Show that the subset $\displaystyle A$ of terminating sequences is countable (e.g. $\displaystyle a_n = 0$ for $\displaystyle n >N$).

So suppose $\displaystyle E$ is a countable subset of $\displaystyle A$. Then $\displaystyle E = \{s_1, s_2, \cdots, s_n \}$ where $\displaystyle s_k$ ($\displaystyle k=1 \ldots n$) are terminating sequences. Is it possible to just say that is is impossible to construct a sequence $\displaystyle s$ such that $\displaystyle s \notin E$. Thus not every subset $\displaystyle E$ of $\displaystyle A$ is proper. Hence $\displaystyle A$ is countable.

Or is the only way to do it is to say that $\displaystyle A$ is equivalent to $\displaystyle \mathbb{Q}^{\mathbb{N}}$?

2. Originally Posted by manjohn12
Show that the subset $\displaystyle A$ of terminating sequences is countable (e.g. $\displaystyle a_n = 0$ for $\displaystyle n >N$).

So suppose $\displaystyle E$ is a countable subset of $\displaystyle A$. Then $\displaystyle E = \{s_1, s_2, \cdots, s_n \}$ where $\displaystyle s_k$ ($\displaystyle k=1 \ldots n$) are terminating sequences. Is it possible to just say that is is impossible to construct a sequence $\displaystyle s$ such that $\displaystyle s \notin E$. Thus not every subset $\displaystyle E$ of $\displaystyle A$ is proper. Hence $\displaystyle A$ is countable.

Or is the only way to do it is to say that $\displaystyle A$ is equivalent to $\displaystyle \mathbb{Q}^{\mathbb{N}}$?
How would you show that it is "impossible to construct a sequence $\displaystyle s$ such that $\displaystyle s \notin E$? Wouldn't that depend on exactly what E was?

I would do this: let [tex]E_N[tex] be the set of all sequences such that $\displaystyle s_N\ne 0$ but that $\displaystyle s_n= 0$ for all n> N. It should be easy to show that [tex]E_N[tex] is countable. And E is the union of all [tex]E_N[tex] for all positive integers, N. That is, E is the countable union of countable sets.

3. Originally Posted by HallsofIvy
How would you show that it is "impossible to construct a sequence $\displaystyle s$ such that $\displaystyle s \notin E$? Wouldn't that depend on exactly what E was?

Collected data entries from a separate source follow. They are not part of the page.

PtPdGeSi (Pm) by SevenNet-l3i5 (machine-learned potential) → V/N 16 Å^3/atom
RuGa3 (P4_2/mnm, No. 136) by r2SCAN meta-GGA → V/N 18 Å^3/atom [experiment: volume = 17.56 Å³/atom (diffraction)]
NbRu2Ir (Fm-3m, No. 225) by rSCAN → V/N 15 Å^3/atom
CoAgZn2 (P4/mmm, No. 123), ε_biax = -1% in the (001) plane by PW91 → V/N 14 Å^3/atom
CdSnAs2 (R-3m) by PBE+D2 → V/N 22 Å^3/atom
ordered Al0.75In0.25P (P-43m, No. 215), ε_biax = +0.5% in the (001) plane by SevenNet-l3i5 (machine-learned potential) → V/N 22 Å^3/atom
ordered Zr0.6Ti0.4N (C2/m, No. 12), ε_biax = -1.5% in the (100) plane by GGA-PBE → V/N 11 Å^3/atom
Sn3N4 (P31c), +2.4% uniaxial strain along [1-100] by GGA-PBEsol → V/N 17 Å^3/atom
ordered Ta0.4Nb0.6N (P-6m2, No. 187), ε_biax = -1.2% in the (0001) plane by SevenNet-l3i5 (machine-learned potential) → V/N 11 Å^3/atom
TiSn3Se8 (C2/m, No. 12), ε_biax = +1% in the (100) plane by r2SCAN+D3(BJ) → V/N 25 Å^3/atom
inverse spinel Fe3O4 by GGA-PBE → V/N 11 Å^3/atom [experiment: volume = 10.57 Å³/atom (diffraction)]
Sc2VN3 (P-3m1, No. 164) by PET-OMAD-S (machine-learned potential) → V/N 10 Å^3/atom
ordered AlSb0.25P0.75 (P-43m, No. 215), uniaxial [001] strain of +2% by GGA-PBEsol → V/N 23 Å^3/atom
BaAlSiH (P3m1, No. 156), ε_biax = -1% in the (0001) plane by PET-MAD-S 1.6 (machine-learned potential) → V/N 21 Å^3/atom
ordered Si1.5Ge1.5N4 (Pm, No. 6) by GGA-PBE → V/N 12 Å^3/atom
GeSi3 (P-4m2) by GGA-PBE → V/N 21 Å^3/atom
GaTe (Pm-3m) by PW91 → V/N 25 Å^3/atom [experiment: GaTe (C2/m): volume = 29.94 Å³/atom (diffraction)]
Na5Sr2As3 (I4/mmm, No. 139) by MACE-MPA-0 (machine-learned potential) → V/N 28 Å^3/atom
CuAlTi2O6 (R3, No. 146), ε_biax = +2.4% in the (0001) plane by GGA-PBEsol → V/N 10 Å^3/atom
PdNi3Si4 (Pmc21) by GFN1-xTB (tight binding) (remark: doubtful: it relaxed to a cell whose proportions differ from the given one's by over 8%) → V/N 14 Å^3/atom
rutile-type RuO2, ε_biax = -2.4% in the (001) plane by MACE-MPA-0 (machine-learned potential) → V/N 11 Å^3/atom [experiment: unstrained RuO2 (P42/mnm): volume = 10.45 Å³/atom (diffraction)]
4H-SiC (P63mc), +1.6% biaxial strain in the (0001) plane by GGA-PBEsol → V/N 11 Å^3/atom [experiment: unstrained SiC (R3m): volume = 10.34 Å³/atom (diffraction)]
gamma-TeO2 (P2_12_12_1, No. 19) by GGA-PBE → V/N 17 Å^3/atom [experiment: volume = 15.23 Å³/atom (diffraction)]
TiZrGe (Cmcm) by PET-MAD-S 1.6 (machine-learned potential) → V/N 18 Å^3/atom
PbSrHfSnO6 (Pmmm, No. 47) by GGA-PBE → V/N 14 Å^3/atom
ZnGeAs2 (P-4m2) by SevenNet-l3i5 (machine-learned potential) → V/N 24 Å^3/atom [experiment: ZnGeAs2 (I-42d): volume = 22.40 Å³/atom (diffraction)]
ordered Ga0.5Al0.5As (P3m1, No. 156) by PET-OMat-S (machine-learned potential) → V/N 24 Å^3/atom
SnZnSeTe (Pm) by r2SCAN meta-GGA → V/N 30 Å^3/atom
SrAg2Ge2 (I4/mmm, No. 139) by optB88-vdW → V/N 23 Å^3/atom [experiment: volume = 21.49 Å³/atom (diffraction)]
HfVNbN3 (Imm2) by GGA-PBE → V/N 11 Å^3/atom
TiGeSiO6 (P2, No. 3), ε_biax = -2% in the (001) plane by GGA-PBEsol → V/N 16 Å^3/atom
ordered Hf0.5Ti0.5O2 (P-4m2, No. 115) by r2SCAN meta-GGA → V/N 10 Å^3/atom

I would do this: let EN be the set of all sequences such that $\displaystyle s_N\ne 0$ but that $\displaystyle s_n= 0$ for all n> N. It should be easy to show that EN is countable. And E is the union of all EN for all positive integers, N. That is, E is the countable union of countable sets.
Well that is the traditional way of doing it. But to show a set is uncountable, for any countable set $\displaystyle E$ of $\displaystyle A$ you can construct a sequence $\displaystyle s$ such that $\displaystyle s \notin E$ right? So the choice of $\displaystyle E$ doesn't really matter. But is it possible to explicitly show that no such $\displaystyle s$ exists in this case?